At the AIM conference in 2006, I was elected to chair the committee, and I set forth on a very ambitious agenda full of ideas that had plagued me for years, including the formalization of our organization, adopting standards of excellence for all ReStores to abide by, large scale solicitation of gifts in kind, a statewide ReStore warehouse network, and mass marketing for ReStores. Soon, the work MARS was doing was noticed by Habitat for Humanity of Michigan and became an informal committee of HFHM. HFHM resources were allocated to the ReStore Committee via Anna Beningo as our ReStore Coordinator. In 2007, HFHM was coordinating large scale donations, including a generous donation from the Embassy Suites in Chicago. In early 2008, the committee worked feverishly on opening the first statewide warehouse with ReStores fueling the demand for product via their customers. In the first two and a half months of operation, the warehouse had funneled over $250,000 in donated product to ReStores across the state! In May 2008, the HFHM board of directors officially recognized our committee and we formally became the Michigan ReStore Committee. The most recent milestone has been the extension of our prison build program by having inmates build cheap, simple, and functional furniture to be sold in our ReStores across the state. I believe this was the easiest money I’d ever found (per time spent) – a five minute phone call with Mike Green, DOC coordinator of the prison build program.

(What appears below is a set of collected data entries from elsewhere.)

DFT results

1. AuNi2La2 (Cmmm), -0.8% (001) biaxial strain: r2SCAN V/N 21.2 Å³ per atom
2. Ga6InN4As3 (R3m), -0.5% (0001) biaxial strain: r2SCAN V/N 16.4 Å³ per atom
3. C14H16Cu2N8S4 (P-1), at 0.5 GPa: r2SCAN+D3(BJ) V/N 10.4 Å³ per atom [lab value: C14H16Cu2N8S4 (P-1) at ambient pressure: volume 11.05 Å³/atom (100 K, diffraction)]
4. MgSiB4 (Pmmm): MACE-MPA-0 (machine-learned potential) V/N 8.9 Å³ per atom
5. Pb3O4 (Pbam): PBEsol V/N 16.5 Å³ per atom [lab value: Pb3O4 (P42/mbc): volume 18.20 Å³/atom (293 K, diffraction)]
6. Pd3Co (Cmmm): PET-OMat-S (machine-learned potential) V/N 14.4 Å³ per atom
7. C8H10N2O6 (P1): rVV10 V/N 9.1 Å³ per atom [lab value: volume 9.63 Å³/atom (293 K, diffraction)]
8. SnGe5SeTe5 (Cm), +1.5% uniaxial strain along [001]: PET-OMat-S (machine-learned potential) V/N 28.7 Å³ per atom
9. Na2AgTl3S6 (C2/m): PET-MAD-S 1.6 (machine-learned potential) V/N 21.7 Å³ per atom
10. MoRh2Pt (Pmm2), +1.5% uniaxial strain along [010]: MACE-MPA-0 (machine-learned potential) V/N 14.9 Å³ per atom
11. CsCl-type InTe: PET-OMAD-S (machine-learned potential) V/N 27.1 Å³ per atom [lab value: InTe (Fm-3m): volume 29.22 Å³/atom (diffraction)]
12. SnGe2S4Te2 (Cm): rVV10 V/N 24.8 Å³ per atom
13. CuLuBaS3 (Cmcm): PBEsol V/N 21.5 Å³ per atom
14. HgAgCr4Se8 (F-43m), magnetic configuration: parallel: TM V/N 21.6 Å³ per atom
15. PtHf3 (Pm-3n): HSE06 V/N 19.6 Å³ per atom
16. 21H-SiC (P3m1), +3% (0001) biaxial strain: PBEsol V/N 10.9 Å³ per atom [lab value: unstrained SiC (R3m): volume 10.34 Å³/atom (diffraction)]
17. In3Au2Sc2 (C2/m): PBEsol V/N 21.3 Å³ per atom
18. Cr2Mn (C2/m), +1.5% biaxial strain in the (010) plane: r2SCAN V/N 11.2 Å³ per atom
19. Ni2Ca2O5 (P4/mmm): r2SCAN V/N 11.0 Å³ per atom
20. PbFBr (Cmcm), started as Cmcm: rVV10 V/N 27.2 Å³ per atom [lab value: PbFBr (P4/nmm): volume 22.10 Å³/atom (diffraction)]
21. Al2CdO4 (Imma), +1.5% (001) biaxial strain: HSE06 V/N 10.7 Å³ per atom
22. Ag3Zn4 (I4/mmm): r2SCAN V/N 15.3 Å³ per atom
23. Ni3Sc2 (Cmce): r2SCAN V/N 14.9 Å³ per atom
24. ZrCo2Si2 (I4/mmm): PBEsol V/N 13.2 Å³ per atom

At the time MARS was formed, it was the only statewide ReStore association in the country. The Michigan ReStore Committee, which I’ve chaired for the past two years, is/was the only formal statewide committee of its kind. When we started, there were fewer than 20 ReStores in Michigan, and now there are 37 ReStores. We were the first state to know exactly how much revenue was being generated by their ReStores ($6,471,119.25 in the 2007 calendar year) because we surveyed all the ReStore on a quarterly basis. We’ve incorporated this reporting into our standards of excellence and will soon be required of every ReStore in the state. We were the first state to develop a standards of excellence for ReStores, a document which HFHI used in developing their, yet unreleased, standards for ReStores across the country. This was done at an HFHI sanctioned meeting in Atlanta last fall when I was invited, as one of five people, to draft a set of standards. Our Standards of Excellence were a central document used in those discussions. Finally, we are the only state in the country able to take very large scale donations via our warehouse and distribute those donations equitably to all the ReStores in our region. It’s important to note, that while the warehouse is a HFHM entity, we’ve always maintained that all HFH affiliates would be welcomed to draw from the warehouse.
So as one can see, the work being done in Michigan to maximize the potential of ReStores has been awesome over the past several years. Being apart of this movement has been among my proudest achievements.